Chelsea Burns, Content Editor
January 6, 2023
When we think about the food that we consume we’re often thinking about how it will help or hurt our bodies or our health, but our choices also have an effect on the environment. From how it was grown (pesticides? organic? regenerative?) to how it was packaged (plastic or paper?) and how far it traveled to get to us (was it transported across the globe or is it from your farmer’s market?), there are so many environmental factors that are taking place before a food hits our plate at meal time.

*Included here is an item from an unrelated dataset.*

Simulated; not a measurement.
{"formula": "SrMgBe2H8", "space_group": "P-3", "property": "spin–orbit splittings at the band edges", "method": {"name": "r²SCAN with spin–orbit coupling", "program": "dft", "known_error": "In our tests on 11 semiconductors with no atom heavier than tellurium, r²SCAN's split-off energies were typically 5% under the measured ones (in Carrier and Wei, arXiv:cond-mat/0403409), while its gaps are usually too narrow, and its spin splittings have had only one test against measurement (Sakano et al., arXiv:1205.3005)."}, "notes": ["The bands, and so the gap, were made self-consistent with spin–orbit coupling, with no atom moved.", "The crystal has an inversion, which with time reversal keeps every level twofold, so no band's spins are split.", "Coordinates of k are in the reciprocal axes of the conventional cell.", "The remaining notes are on the crystal's structure and ground state.", "The gap in r²SCAN is typically 20 to 30% too narrow, by our tests."], "values": {"r²SCAN_gap_without_the_coupling_eV": 4.71, "r²SCAN_gap_with_the_coupling_eV": 4.71, "valence_top_at": "near k = (0.02, 0.11, 0.05)", "conduction_bottom_at": "M", "valence_spin_splitting_meV": 0, "valence_spin_splitting_coefficient_α_eV_Å": 0, "conduction_spin_splitting_meV": 0, "conduction_spin_splitting_coefficient_α_eV_Å": 0}, "structure": {"cell": {"a": 4.501, "c": 6.915}, "sites": [["Sr", "1a", 0, 0, 0], ["Mg", "1b", 0, 0, 0.5], ["Be", "2d", "1/3", "2/3", 0.2625], ["H", "2d", "1/3", "2/3", 0.0542], ["H", "6g", 0.0558, 0.3421, 0.3166]], "relaxed_in": "r²SCAN", "starting_structure": "a calculated one from the Alexandria database"}, "ground_state": {"method": "r²SCAN", "program": "dft", "energy_above_hull_meV_per_atom": 2, "magnetic_order": "none"}, "notes_on_the_results": {"notes": ["Without the coupling, neither edge is a threefold level that lies clear of the other bands, so no split-off energy is given."]}, "run_times": {"this_property": ["r²SCAN+SOC single point with band energies (12 atoms, 81 k-points, with a search for the band edges over many further k-points): 6 s on 16 vCPUs (Intel Xeon)."]}}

And while all of those factors matter for every food choice we make, it’s particularly important when talking about meat. It’s estimated that global livestock emits “7.1 Gigatonnes of Co2-equiv per year, representing 14.5 percent of all anthropogenic greenhouse gas emissions,” according to the Food and Agriculture Organization of the United Nations. (For reference, one gigatonne is equal to the weight of 10,000 fully-loaded U.S. aircraft carriers…) The two main reasons being: The methane animals produce (aka their gas) and the deforestation needed to raise the animals. The biggest offender in the mix is cattle (raised for dairy and meat), which accounts for 65% of the livestock sector’s emissions. Curious how other meats stack up? The carbon footprint of food can be tricky to determine since it differs depending on where it was raised/grown/harvested/produced/etc. Here’s a sliding scale of impact the BBC put together based on data from research published in the Science journal.
So, what can we as consumers do? Vote with our dollars and mouths! “Next to flying less, it is probably right to say that, as individuals, reducing beef consumption is the most significant contribution directly under our control,” Alexandre Koberle, research fellow at the Faculty of Natural Sciences at The Grantham Institute for Climate Change, Imperial College London, told Forbes. And while eating less meat helps, it’s also about where that meat comes from. Here are some shopping tips to make your next trip to the grocery store a more sustainable one.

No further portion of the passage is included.